Asked about the profitability of smaller airports in SA, she said ACSA looks at the overall profitability of its network and not per airport.
In her view, ACSA’s network has a good mix of large airports like OR Tambo in Johannesburg, as well as Cape Town International Airport and regional airports – working like “hubs and spokes”.
For this reason, ACSA believes it must expand airport infrastructure in the country, but this must be done in the most cost-effective way.
“We are, therefore, open to the private sector as we realise we have to increase the capacity into our airports. Public-Private Partnerships (PPSs ) play an important role,” she said during a panel discussion on financing airport infrastructure in Africa.
During the panel discussion, Alexander Herring, director for Africa of the World Bank group, said involvement in airport infrastructure development in Africa is very important for the bank.
He explained that the bank looks at the impact airport development would have on a country and its people. The first consideration, though, is whether the project will be profitable in the long-term.
That is why feasibility studies play an important role in the eventual decision made by the bank whether to invest or not.
The World Bank also provides advisory services to airport projects.
Other issues raised during the panel discussion included political will.
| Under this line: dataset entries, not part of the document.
Computed values

Pb2SeTe (R-3m) (-0.5% biaxial strain in the (0001) plane) was studied in GGA-PBE, where its cell length a equals 4.488 angstrom, its lattice parameter c equals 22.21 angstrom, its mass density equals 7.986 g/cc, its mean nearest-neighbour distance equals 3.152 angstrom, its shortest Se nearest-neighbour distance equals 3.118 angstrom and its largest Se–ligand distance in the first coordination shell equals 3.118 angstrom.
Within LAK, Al3S4 (Fd-3m) is found to have a N(E) within ~0.4 eV of EF of 0.225 states/eV per atom.
Within TPSS, C2Ge3Si7 (Cm) is found to have a N(E) within ~0.4 eV of EF of 0.138 states/eV per atom.
Within optB88-vdW, WMo3S6Se2 (P-6m2) (+2.25% uniaxial strain along [11-20], other dimensions held) is found to have a calculated band-gap energy of 0.57 eV.
Within DFT-LDA, TiWAl2 (Pmmm) is found to have a N(E) within ~0.2 eV of EF of 0.527 states/eV per atom and an avg. Fermi velocity vF of 4.158 10⁵ m/s.
Within HSE06@PBE, WMoSeTe3 (P3m1) (+2.25% shear strain between [11-20] and [1-100]) is found to have a calculated band-gap energy of 1.05 eV.
Within GGA-PBE, a sheet of WMoS4 (remark: without LO-TO splitting) is found to have a maximum zone-center phonon frequency (no LO-TO splitting) of 447 cm-1.
Within r²SCAN, SnGeSi4 (P3m1) is found to have a C13 of 34.27 GPa, a C33 of 173.1 GPa, a C44 of 49.33 GPa, a Poisson's ratio (Voigt–Reuss–Hill average) of 0.215, a HV (empirical estimate) of 8.349 GPa and a polycrystalline P-wave velocity of 6.430 km/s.
SrMg2N2 (P4mm) (-1.5% uniaxial strain along [100]) was studied in GGA-PBEsol, where its mh* (harmonic average over directions) equals 1.140 m_0, its ΔE vs. the undeformed cell equals 2.045 meV atom⁻¹ and its stress along the uniaxial loading direction (positive for tension) equals -2.636 GPa.
Ta3Nb2VN6 (P3) (-1.2% biaxial strain in the (0001) plane) was studied in GGA-PBE, where its calculated band-gap energy equals 0.00 eV.
Mo3ReS8 (Pm) (+1.6% biaxial strain in the (001) plane) was studied in PBE+D3(BJ), where its N(E) within ~0.4 eV of EF equals 0.265 states/eV per atom, its ΔE vs. the undeformed cell equals 5.741 meV atom⁻¹ and its half-trace of the in-plane stress tensor (compression negative) equals 3.266 GPa.
In experiments on ZnO (F-43m), a = 4.47 Å (zinc-blende). In experiments on ZnO (phase not stated), the density is 5.68 g/cm³ (single crystal, hexagonal, class 6mm). B3 ZnO was studied in GGA-PBEsol, where its cell length a equals 4.559 angstrom, its mass density equals 5.706 g/cc, its mean nearest-neighbour distance equals 1.974 angstrom, its shortest O nearest-neighbour distance equals 1.974 angstrom and its largest O–ligand distance in the first coordination shell equals 1.974 angstrom.
fct CoPt was studied in GGA-PBEsol (remark: without LO-TO splitting), where its maximum zone-center phonon frequency (no LO-TO splitting) equals 224 cm-1.
Within MACE-MPA-0 (machine-learned potential), CdMnS2 (R-3m) is found to have a Voigt–Reuss–Hill shear modulus of 26.23 GPa, a VRH-averaged elastic modulus E of 70.26 GPa, a C11 of 109.3 GPa, a C12 of 53.72 GPa, a C13 of 55.40 GPa and a C33 of 108.0 GPa.
GaAl5P6 (Pmm2) (on the lattice of GaAl5As6) was studied in PBE0, where its calculated minimum direct band gap equals 3.130 eV.
LiTl2Bi3Se6 (C2/m) (+0.75% biaxial strain in the (010) plane) was studied in GGA-PBE, where its cell length a equals 14.84 angstrom, its unit-cell parameter b equals 4.247 angstrom, its lattice parameter c equals 12.46 angstrom, its mass density equals 7.195 g/cc, its mean nearest-neighbour distance equals 2.980 angstrom and its shortest Tl nearest-neighbour distance equals 3.202 angstrom.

Panelists discussed, for example, its role in liberalising the aviation industry, and the impact on financing “bottlenecks” for successful airport development in Africa.
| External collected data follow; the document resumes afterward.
Computed values

r2SCAN gives Cs<sub>2</sub>PdSe<sub>8</sub> (space group I4<sub>1</sub>/acd, No. 142) a mean atomic volume of 34.6 Å³ per atom. r2SCAN0 predicts that YbAgGe (space group P-62m, No. 189) has a net magnetic moment μ of 0.33 μ_B/atom. In experiments on Nb3Br8 (R-3m), the highest zone-centre phonon is 310 cm⁻¹ (300 K, polarized Raman scattering). PBEsol, harmonic, on the crystal relaxed again in that gives Nb3Br8 (space group R-3m) (remark: without LO-TO splitting) a highest phonon wavenumber at q = 0 (without LO–TO splitting) of 310 cm^-1. In the lab, ZnGeAs2 (I-42d) shows a volume of 22.40 Å³/atom (diffraction). AM05 predicts that chalcopyrite zinc germanium arsenide has a mean atomic volume of 22.4 Å³ per atom.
DFT results

According to HSE06@PBE, tetragonal SrMoO₄ has a calculated band gap of 5.56 eV.
At the HSE06 level, antifluorite Mg₂Si ((110) biaxial strain, ε = +1%) shows a calculated band gap of 0.54 eV. As measured, unstrained Mg2Si (antifluorite, Fm-3m) has a band gap of 0.77 eV (0 K, indirect).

Calculated properties

Task: estimate the r2SCAN result for tetragonal Ti3Ru(110) surface in P4/mmm, No. 123 (6.4 Å thick layer).
Answer: average nearest-neighbor distance 2.604 Å, slab thickness between the outermost nuclei 4.233 Å and closest atom–atom distance 2.558 Å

ZrCo2Ni4 in I4/mmm, (101) slab, 11.0 Å film by HISS => net magnetization 0.88 μB/atom
RbErO2 in R-3m, (11-20) slab, 3.4 Å film by MS1 => net magnetization 0.75 μB/atom
Ir2CoZn, (110) surface slab, about 8 Å thick by mBEEF => net magnetization 0.49 μB/atom
Ca6CoNiMn2O12 in R32 by r2SCAN0 (remark: not the ground state) => net magnetization 0.50 μB/atom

It was also noted that in Africa, the development of smaller airports might be more economically viable than being tempted to develop the full capacity of an airport too soon. At the same time, the smaller the airport, the smarter its management has to be in order to make it sustainable.
Koen Brinkman, director of airport strategy and studies at Netherlands Airport Consultants, emphasised that, due to the already high cost for airlines to operate in SA, private sector investors look at profitability and want to be sure their investment will bring the benefits expected.
Another member of the panel, Nicolas Deviller, deputy CEO of Ravinala Airports in Madagascar, pointed out that the liberalisation of air traffic is very important.
He also said that finding the finance for the development of an airport is “easy”, but it must go hand in hand with involving the right expertise from the private sector to ensure both airlines and the local population will benefit.